→ **About this exercise**
Retrieve all lines below that have the string "Cmcm".
(Task material begins)
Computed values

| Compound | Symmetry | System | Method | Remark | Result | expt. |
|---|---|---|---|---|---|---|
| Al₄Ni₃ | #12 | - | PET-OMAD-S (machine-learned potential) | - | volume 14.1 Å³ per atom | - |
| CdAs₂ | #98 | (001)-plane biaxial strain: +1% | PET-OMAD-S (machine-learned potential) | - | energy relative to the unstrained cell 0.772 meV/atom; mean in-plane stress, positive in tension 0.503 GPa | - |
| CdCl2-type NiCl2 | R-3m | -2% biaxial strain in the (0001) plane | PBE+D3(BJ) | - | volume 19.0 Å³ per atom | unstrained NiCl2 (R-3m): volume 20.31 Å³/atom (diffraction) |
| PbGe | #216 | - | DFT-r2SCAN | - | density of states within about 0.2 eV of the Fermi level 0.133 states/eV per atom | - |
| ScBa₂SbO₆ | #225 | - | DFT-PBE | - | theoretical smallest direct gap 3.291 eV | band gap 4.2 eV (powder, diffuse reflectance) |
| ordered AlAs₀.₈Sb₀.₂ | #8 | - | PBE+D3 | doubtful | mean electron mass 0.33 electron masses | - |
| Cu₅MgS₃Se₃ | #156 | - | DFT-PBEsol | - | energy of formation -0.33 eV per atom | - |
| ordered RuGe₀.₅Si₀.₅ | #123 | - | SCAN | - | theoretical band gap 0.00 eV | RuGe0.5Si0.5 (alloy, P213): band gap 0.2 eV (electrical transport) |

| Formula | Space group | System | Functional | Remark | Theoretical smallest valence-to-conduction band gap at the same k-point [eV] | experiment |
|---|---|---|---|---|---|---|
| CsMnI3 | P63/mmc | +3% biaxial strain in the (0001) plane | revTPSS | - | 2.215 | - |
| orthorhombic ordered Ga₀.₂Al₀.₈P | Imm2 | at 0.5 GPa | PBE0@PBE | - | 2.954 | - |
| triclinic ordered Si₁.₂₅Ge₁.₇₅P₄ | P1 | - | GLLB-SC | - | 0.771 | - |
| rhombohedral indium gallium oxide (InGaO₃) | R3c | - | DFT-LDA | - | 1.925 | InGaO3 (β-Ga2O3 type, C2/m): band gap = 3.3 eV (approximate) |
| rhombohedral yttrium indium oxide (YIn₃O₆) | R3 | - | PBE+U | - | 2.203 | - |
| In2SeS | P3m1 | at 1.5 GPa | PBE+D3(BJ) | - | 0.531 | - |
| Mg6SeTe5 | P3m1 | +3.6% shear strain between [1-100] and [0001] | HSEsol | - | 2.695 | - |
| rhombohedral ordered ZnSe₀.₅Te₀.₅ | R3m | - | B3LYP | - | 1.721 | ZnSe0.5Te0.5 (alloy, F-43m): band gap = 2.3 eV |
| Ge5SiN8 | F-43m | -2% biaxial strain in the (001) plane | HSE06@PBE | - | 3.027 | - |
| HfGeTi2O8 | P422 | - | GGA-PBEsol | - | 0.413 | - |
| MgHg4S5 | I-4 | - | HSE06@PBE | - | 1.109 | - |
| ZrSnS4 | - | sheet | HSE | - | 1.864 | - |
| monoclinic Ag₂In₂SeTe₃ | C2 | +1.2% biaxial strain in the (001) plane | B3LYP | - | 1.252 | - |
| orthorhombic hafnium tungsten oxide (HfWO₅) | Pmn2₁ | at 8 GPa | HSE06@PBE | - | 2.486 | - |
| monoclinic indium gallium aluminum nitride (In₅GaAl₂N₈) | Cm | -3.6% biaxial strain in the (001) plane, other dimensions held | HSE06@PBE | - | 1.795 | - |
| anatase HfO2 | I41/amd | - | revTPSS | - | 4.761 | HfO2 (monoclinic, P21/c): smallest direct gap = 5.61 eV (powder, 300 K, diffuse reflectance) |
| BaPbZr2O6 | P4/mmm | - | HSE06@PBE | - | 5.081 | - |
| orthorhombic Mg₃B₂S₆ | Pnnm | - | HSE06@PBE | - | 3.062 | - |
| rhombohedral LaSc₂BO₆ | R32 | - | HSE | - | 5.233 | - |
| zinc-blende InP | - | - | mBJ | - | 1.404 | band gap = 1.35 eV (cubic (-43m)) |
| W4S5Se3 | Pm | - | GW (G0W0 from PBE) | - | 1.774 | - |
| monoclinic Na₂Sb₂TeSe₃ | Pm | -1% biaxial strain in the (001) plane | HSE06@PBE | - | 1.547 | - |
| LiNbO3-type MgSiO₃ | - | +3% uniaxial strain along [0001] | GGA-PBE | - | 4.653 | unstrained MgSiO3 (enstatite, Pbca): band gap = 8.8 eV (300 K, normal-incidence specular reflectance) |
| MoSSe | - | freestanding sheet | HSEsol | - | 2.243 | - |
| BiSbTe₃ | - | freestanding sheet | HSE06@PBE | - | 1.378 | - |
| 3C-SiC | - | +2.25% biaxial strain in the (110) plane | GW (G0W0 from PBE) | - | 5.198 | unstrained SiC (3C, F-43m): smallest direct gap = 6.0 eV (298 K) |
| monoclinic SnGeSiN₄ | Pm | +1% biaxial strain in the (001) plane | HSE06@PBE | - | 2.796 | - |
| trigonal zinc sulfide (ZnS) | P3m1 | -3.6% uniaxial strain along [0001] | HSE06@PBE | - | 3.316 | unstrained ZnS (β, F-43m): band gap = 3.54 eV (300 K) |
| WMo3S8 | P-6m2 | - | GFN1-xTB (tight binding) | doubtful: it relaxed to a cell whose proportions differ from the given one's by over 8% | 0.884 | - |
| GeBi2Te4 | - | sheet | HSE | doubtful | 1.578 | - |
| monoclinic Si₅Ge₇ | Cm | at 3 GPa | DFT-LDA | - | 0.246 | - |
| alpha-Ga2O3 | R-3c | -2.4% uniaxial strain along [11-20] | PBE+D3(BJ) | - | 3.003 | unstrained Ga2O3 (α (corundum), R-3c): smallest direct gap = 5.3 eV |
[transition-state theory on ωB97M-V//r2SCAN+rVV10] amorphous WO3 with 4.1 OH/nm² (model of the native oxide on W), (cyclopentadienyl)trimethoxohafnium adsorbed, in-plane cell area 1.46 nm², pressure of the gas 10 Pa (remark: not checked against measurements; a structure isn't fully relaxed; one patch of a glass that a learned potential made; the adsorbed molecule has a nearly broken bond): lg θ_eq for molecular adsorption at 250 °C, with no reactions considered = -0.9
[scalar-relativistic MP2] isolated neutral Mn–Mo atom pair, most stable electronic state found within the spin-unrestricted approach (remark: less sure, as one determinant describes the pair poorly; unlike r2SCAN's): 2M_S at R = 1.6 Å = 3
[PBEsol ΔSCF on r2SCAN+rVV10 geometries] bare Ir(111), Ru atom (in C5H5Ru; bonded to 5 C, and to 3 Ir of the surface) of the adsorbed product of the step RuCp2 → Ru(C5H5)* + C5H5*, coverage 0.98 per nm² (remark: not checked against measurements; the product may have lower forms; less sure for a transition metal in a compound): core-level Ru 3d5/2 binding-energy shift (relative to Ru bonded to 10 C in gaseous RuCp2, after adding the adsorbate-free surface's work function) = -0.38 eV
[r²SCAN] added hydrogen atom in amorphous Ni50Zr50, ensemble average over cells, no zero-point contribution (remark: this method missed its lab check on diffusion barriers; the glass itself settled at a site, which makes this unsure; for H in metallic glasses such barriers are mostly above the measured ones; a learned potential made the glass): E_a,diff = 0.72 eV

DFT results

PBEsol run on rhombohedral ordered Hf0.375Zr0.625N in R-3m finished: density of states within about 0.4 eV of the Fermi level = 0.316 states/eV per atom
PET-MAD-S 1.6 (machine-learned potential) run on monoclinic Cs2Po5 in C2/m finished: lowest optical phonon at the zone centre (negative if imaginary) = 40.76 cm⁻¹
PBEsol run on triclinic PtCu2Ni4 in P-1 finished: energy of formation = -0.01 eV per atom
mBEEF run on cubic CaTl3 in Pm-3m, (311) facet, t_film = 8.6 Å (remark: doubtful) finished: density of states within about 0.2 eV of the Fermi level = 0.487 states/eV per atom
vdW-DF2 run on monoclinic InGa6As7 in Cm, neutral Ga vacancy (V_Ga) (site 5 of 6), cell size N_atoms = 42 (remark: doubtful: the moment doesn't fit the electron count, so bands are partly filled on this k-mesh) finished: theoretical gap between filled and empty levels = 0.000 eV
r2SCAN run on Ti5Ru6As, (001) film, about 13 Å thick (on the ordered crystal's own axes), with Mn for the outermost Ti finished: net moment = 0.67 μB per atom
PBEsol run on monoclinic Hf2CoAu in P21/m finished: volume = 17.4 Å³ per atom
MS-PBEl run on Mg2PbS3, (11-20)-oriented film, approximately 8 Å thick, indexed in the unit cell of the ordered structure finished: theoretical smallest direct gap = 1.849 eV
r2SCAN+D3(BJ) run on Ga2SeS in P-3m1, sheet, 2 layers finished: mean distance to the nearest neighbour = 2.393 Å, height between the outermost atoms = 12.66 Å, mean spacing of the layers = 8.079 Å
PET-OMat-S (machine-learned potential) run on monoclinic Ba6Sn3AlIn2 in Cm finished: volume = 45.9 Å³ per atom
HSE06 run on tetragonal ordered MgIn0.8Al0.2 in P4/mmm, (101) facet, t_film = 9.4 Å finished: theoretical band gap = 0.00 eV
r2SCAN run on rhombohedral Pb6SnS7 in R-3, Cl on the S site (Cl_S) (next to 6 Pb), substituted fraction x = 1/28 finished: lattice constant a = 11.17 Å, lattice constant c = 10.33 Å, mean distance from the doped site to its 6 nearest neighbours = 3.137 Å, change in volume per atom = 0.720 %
(Task material ends)
(Task material begins)
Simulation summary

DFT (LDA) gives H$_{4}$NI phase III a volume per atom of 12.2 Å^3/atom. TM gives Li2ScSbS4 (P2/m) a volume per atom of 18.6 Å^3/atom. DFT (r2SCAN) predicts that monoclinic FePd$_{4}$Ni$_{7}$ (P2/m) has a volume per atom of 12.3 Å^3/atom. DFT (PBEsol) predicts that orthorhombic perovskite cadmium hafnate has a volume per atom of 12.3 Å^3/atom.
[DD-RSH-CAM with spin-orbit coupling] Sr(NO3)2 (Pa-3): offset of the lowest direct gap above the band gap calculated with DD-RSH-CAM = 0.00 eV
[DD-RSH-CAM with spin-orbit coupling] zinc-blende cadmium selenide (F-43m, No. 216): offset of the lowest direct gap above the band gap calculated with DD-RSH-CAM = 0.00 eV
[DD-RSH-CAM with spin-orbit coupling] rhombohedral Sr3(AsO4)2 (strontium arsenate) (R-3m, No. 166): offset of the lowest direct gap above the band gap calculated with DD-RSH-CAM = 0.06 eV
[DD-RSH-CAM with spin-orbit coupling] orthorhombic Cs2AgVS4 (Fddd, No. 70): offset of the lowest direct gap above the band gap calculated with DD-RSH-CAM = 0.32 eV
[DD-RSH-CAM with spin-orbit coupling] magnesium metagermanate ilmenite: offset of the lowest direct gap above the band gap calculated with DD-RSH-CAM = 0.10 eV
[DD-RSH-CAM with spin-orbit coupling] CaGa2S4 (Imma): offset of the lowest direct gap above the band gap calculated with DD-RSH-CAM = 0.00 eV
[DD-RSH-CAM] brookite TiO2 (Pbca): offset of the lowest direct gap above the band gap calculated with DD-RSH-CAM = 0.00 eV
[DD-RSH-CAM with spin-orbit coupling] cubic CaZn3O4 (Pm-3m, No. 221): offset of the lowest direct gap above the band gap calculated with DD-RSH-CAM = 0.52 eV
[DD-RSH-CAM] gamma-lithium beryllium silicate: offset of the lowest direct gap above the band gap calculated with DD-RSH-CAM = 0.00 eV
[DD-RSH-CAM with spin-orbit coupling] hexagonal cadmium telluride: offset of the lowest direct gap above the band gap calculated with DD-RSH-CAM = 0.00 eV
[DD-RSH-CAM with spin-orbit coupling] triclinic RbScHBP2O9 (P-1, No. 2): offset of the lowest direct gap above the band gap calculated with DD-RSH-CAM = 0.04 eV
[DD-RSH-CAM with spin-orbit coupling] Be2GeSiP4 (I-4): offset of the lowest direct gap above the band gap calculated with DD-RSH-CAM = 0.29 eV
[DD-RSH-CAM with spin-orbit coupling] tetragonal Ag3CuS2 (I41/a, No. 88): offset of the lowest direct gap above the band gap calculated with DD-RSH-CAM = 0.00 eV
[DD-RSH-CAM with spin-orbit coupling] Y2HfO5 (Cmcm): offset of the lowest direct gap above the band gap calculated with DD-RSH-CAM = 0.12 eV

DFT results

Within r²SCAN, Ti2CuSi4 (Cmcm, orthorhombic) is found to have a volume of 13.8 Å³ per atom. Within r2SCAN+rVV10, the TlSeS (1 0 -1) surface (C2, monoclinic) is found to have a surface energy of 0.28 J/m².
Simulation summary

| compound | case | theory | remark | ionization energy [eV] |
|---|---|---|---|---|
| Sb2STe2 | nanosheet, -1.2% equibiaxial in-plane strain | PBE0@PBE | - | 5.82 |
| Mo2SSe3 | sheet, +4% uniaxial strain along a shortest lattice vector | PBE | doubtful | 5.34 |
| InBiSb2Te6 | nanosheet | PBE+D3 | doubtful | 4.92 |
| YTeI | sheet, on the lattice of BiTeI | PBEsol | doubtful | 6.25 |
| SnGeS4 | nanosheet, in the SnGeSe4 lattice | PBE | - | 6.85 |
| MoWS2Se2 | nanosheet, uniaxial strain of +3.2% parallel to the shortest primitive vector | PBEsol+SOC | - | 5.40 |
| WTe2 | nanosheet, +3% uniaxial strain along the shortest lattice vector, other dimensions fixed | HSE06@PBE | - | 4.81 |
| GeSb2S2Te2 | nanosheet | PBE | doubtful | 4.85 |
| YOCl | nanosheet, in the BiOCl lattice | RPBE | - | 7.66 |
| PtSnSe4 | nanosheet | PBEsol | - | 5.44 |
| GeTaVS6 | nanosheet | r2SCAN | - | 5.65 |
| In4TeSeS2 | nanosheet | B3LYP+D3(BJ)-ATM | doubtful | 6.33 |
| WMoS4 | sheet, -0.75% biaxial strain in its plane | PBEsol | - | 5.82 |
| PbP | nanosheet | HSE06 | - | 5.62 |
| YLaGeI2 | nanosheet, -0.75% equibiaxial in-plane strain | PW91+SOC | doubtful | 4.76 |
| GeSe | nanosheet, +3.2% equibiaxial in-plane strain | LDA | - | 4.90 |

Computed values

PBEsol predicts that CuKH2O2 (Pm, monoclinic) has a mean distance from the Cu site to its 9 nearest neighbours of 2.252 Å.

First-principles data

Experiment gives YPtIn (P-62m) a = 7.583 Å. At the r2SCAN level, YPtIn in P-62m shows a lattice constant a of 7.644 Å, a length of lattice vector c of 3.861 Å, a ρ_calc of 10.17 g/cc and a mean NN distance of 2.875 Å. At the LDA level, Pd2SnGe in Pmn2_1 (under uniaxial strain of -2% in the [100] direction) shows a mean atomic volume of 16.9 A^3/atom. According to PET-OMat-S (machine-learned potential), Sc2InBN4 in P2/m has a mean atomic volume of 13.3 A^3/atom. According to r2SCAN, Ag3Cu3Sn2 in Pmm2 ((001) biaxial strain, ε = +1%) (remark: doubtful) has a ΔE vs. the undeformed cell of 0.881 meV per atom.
(Task material ends)
(Task material begins)
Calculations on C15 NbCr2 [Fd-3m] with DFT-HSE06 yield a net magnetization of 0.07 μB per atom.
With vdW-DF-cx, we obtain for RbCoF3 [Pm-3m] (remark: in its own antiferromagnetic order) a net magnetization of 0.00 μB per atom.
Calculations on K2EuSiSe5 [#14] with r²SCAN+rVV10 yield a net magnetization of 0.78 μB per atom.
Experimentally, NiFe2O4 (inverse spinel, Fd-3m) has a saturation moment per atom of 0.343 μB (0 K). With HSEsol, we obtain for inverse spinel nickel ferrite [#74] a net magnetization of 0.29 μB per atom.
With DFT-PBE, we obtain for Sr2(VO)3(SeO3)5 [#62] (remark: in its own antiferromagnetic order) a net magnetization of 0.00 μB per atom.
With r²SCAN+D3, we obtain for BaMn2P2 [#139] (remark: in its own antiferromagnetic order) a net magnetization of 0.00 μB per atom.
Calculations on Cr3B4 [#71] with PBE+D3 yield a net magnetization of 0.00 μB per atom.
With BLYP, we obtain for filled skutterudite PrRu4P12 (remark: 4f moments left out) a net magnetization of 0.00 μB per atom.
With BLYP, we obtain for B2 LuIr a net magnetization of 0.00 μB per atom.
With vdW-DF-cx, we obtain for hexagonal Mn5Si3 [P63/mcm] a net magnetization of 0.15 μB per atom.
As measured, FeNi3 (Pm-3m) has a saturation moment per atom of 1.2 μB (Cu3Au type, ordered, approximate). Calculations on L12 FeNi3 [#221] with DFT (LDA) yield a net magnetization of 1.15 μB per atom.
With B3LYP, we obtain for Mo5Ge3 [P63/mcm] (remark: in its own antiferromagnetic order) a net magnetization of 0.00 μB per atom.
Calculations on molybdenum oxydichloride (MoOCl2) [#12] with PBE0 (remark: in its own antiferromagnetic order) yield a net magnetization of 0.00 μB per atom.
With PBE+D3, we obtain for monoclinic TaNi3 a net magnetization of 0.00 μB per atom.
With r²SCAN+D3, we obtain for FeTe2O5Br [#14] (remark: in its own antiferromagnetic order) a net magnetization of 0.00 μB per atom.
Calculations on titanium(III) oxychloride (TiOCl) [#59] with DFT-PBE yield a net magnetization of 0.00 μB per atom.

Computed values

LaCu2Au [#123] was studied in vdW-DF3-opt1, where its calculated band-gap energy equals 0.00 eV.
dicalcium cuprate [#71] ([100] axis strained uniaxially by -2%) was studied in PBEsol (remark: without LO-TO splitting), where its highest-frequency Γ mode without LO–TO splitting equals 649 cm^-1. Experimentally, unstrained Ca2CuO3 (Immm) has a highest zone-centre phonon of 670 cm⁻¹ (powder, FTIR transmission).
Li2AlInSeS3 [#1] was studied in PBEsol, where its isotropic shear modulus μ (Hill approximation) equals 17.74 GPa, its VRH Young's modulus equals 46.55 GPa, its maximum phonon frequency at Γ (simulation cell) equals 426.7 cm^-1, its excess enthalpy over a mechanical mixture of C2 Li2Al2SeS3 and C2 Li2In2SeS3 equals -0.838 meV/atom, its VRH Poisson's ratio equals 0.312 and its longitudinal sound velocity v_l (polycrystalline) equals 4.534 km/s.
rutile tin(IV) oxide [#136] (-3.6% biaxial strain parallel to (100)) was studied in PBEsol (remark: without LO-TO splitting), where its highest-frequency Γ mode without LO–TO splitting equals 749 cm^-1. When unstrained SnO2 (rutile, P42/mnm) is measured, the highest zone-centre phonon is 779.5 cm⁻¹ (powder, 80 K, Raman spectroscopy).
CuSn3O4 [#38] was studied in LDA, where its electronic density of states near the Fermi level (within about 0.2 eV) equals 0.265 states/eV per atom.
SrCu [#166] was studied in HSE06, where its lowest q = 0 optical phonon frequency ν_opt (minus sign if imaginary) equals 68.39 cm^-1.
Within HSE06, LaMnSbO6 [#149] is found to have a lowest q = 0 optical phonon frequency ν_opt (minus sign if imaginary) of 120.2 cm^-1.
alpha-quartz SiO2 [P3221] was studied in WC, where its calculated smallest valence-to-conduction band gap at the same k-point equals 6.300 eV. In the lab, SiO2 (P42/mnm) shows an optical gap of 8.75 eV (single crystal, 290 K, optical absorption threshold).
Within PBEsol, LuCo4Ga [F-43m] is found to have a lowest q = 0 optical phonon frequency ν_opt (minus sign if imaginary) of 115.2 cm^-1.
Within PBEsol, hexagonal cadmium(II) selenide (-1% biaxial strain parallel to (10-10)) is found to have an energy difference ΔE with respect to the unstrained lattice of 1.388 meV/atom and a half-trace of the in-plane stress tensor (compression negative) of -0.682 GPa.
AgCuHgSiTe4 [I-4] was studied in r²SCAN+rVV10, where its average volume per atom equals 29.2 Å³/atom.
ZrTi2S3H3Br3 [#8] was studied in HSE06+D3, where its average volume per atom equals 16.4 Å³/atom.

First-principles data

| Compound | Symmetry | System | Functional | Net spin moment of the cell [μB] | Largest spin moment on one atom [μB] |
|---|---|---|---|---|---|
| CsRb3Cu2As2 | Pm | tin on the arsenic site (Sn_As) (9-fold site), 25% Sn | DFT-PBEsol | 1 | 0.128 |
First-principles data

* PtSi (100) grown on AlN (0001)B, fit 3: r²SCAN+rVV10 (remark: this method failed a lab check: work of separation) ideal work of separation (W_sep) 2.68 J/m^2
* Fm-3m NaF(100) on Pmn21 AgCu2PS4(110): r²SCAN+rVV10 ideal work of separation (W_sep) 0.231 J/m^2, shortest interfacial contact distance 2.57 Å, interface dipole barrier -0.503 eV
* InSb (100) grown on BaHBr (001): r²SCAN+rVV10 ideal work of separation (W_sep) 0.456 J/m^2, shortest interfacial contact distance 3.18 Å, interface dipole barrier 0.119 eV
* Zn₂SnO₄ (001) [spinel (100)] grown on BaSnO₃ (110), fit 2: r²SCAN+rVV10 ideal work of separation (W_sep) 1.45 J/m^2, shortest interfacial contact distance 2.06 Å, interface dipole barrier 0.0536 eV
(Task material ends)
→ **Result of the exercise**
[DD-RSH-CAM with spin-orbit coupling] Y2HfO5 (Cmcm): offset of the lowest direct gap above the band gap calculated with DD-RSH-CAM = 0.12 eV
Within r²SCAN, Ti2CuSi4 (Cmcm, orthorhombic) is found to have a volume of 13.8 Å³ per atom. Within r2SCAN+rVV10, the TlSeS (1 0 -1) surface (C2, monoclinic) is found to have a surface energy of 0.28 J/m².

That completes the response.